Please write out, exactly, every line of the listing from its first line through the one that includes "Property | Method and value".

───── Dataset records ─────

Monoclinic Eu2FeO3 from first principles

The starting structure is that of Ba2MnO3 (Cc), with Ba replaced by Eu, and Mn replaced by Fe.

VASP relaxed the atoms and the lattice in PBE+U, with PBE PAW potentials (O, Fe_pv, Eu), a 520 eV cutoff, Gaussian smearing of 0.05 eV, U = 5.3 eV on Fe d, U = 6 eV on Eu f and 5×5×2 k-points along the computed cell's own vectors. The spins are collinear and spin–orbit coupling is left out, so no moment has an orbital part. An atom's moment is the part within a sphere round it, so the atoms' moments needn't add up to the cell's. In a test, such moments on V to Ni lay typically 0.2 to 0.4 μB from measured ordered moments.

Computing times, on virtual CPUs of a shared server
Method | k-points | Work | Runs | Total CPU time
PBE+U (VASP) | 5×5×2 | 1 cell of 24 atoms, relaxed | 6 | 80 h
A total includes any relaxation, mostly from another method's geometry, and further runs for band edges, spin states, other properties or references, whose cells and meshes can differ.

The PBE+U formation energy is against the pure elements, each relaxed by the same method but with no U on Fe. It includes the fitted corrections of Wang et al. (2021) that the Materials Project uses: −0.687 eV for each O and −2.256 eV for each Fe. In a test on known compounds, such values lay typically 0.05 eV per atom from measured enthalpies, and over 0.18 in one case of ten. It doesn't show whether the crystal is stable against other compounds.

The crystal is monoclinic, C2/c (No. 15), with a = 5.429 Å, b = 11.171 Å, c = 12.478 Å, β = 96.7°. These and the sites are of the conventional cell, and the computed one has 24 atoms.

Element | Site | Position | Spin moment in PBE+U (μB)
O | 8f | 0.2488, 0.0976, 0.0303 | 0.00
O | 8f | 0.1843, 0.3209, 0.3792 | −0.01
O | 4e | 0, 0.6200, 1/4 | 0.05
O | 4e | 0, 0.0278, 3/4 | 0.05
Fe | 8f | 0.2867, 0.0064, 0.6648 | 3.67
Eu | 8f | 0.2743, 0.2950, 0.1436 | 6.74
Eu | 8f | 0.2389, 0.1070, 0.4264 | 6.74

Property | Method and value
Net spin moment of the 24-atom cell | PBE+U gives 72.00 μB
Formation energy | PBE+U gives −2.490 eV/atom
Volume | PBE+U gives 15.66 Å³ per atom

In PBE+U the state given has parallel spins, and a gap at the computed k-points. Its spins started with sizes of 5 μB on Fe and 7 μB on Eu. The crystal was relaxed from a start with parallel spins. No other order was tried, so the true one is left open. The relaxation kept the symmetry of the atoms and their starting spins. Any distortions of under 0.02 Å were then averaged out. The crystal started in the space group Cc and ended in C2/c.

─────

**Exercise response**
Monoclinic Eu2FeO3 from first principles

The starting structure is that of Ba2MnO3 (Cc), with Ba replaced by Eu, and Mn replaced by Fe.

VASP relaxed the atoms and the lattice in PBE+U, with PBE PAW potentials (O, Fe_pv, Eu), a 520 eV cutoff, Gaussian smearing of 0.05 eV, U = 5.3 eV on Fe d, U = 6 eV on Eu f and 5×5×2 k-points along the computed cell's own vectors. The spins are collinear and spin–orbit coupling is left out, so no moment has an orbital part. An atom's moment is the part within a sphere round it, so the atoms' moments needn't add up to the cell's. In a test, such moments on V to Ni lay typically 0.2 to 0.4 μB from measured ordered moments.

Computing times, on virtual CPUs of a shared server
Method | k-points | Work | Runs | Total CPU time
PBE+U (VASP) | 5×5×2 | 1 cell of 24 atoms, relaxed | 6 | 80 h
A total includes any relaxation, mostly from another method's geometry, and further runs for band edges, spin states, other properties or references, whose cells and meshes can differ.

The PBE+U formation energy is against the pure elements, each relaxed by the same method but with no U on Fe. It includes the fitted corrections of Wang et al. (2021) that the Materials Project uses: −0.687 eV for each O and −2.256 eV for each Fe. In a test on known compounds, such values lay typically 0.05 eV per atom from measured enthalpies, and over 0.18 in one case of ten. It doesn't show whether the crystal is stable against other compounds.

The crystal is monoclinic, C2/c (No. 15), with a = 5.429 Å, b = 11.171 Å, c = 12.478 Å, β = 96.7°. These and the sites are of the conventional cell, and the computed one has 24 atoms.

Element | Site | Position | Spin moment in PBE+U (μB)
O | 8f | 0.2488, 0.0976, 0.0303 | 0.00
O | 8f | 0.1843, 0.3209, 0.3792 | −0.01
O | 4e | 0, 0.6200, 1/4 | 0.05
O | 4e | 0, 0.0278, 3/4 | 0.05
Fe | 8f | 0.2867, 0.0064, 0.6648 | 3.67
Eu | 8f | 0.2743, 0.2950, 0.1436 | 6.74
Eu | 8f | 0.2389, 0.1070, 0.4264 | 6.74

Property | Method and value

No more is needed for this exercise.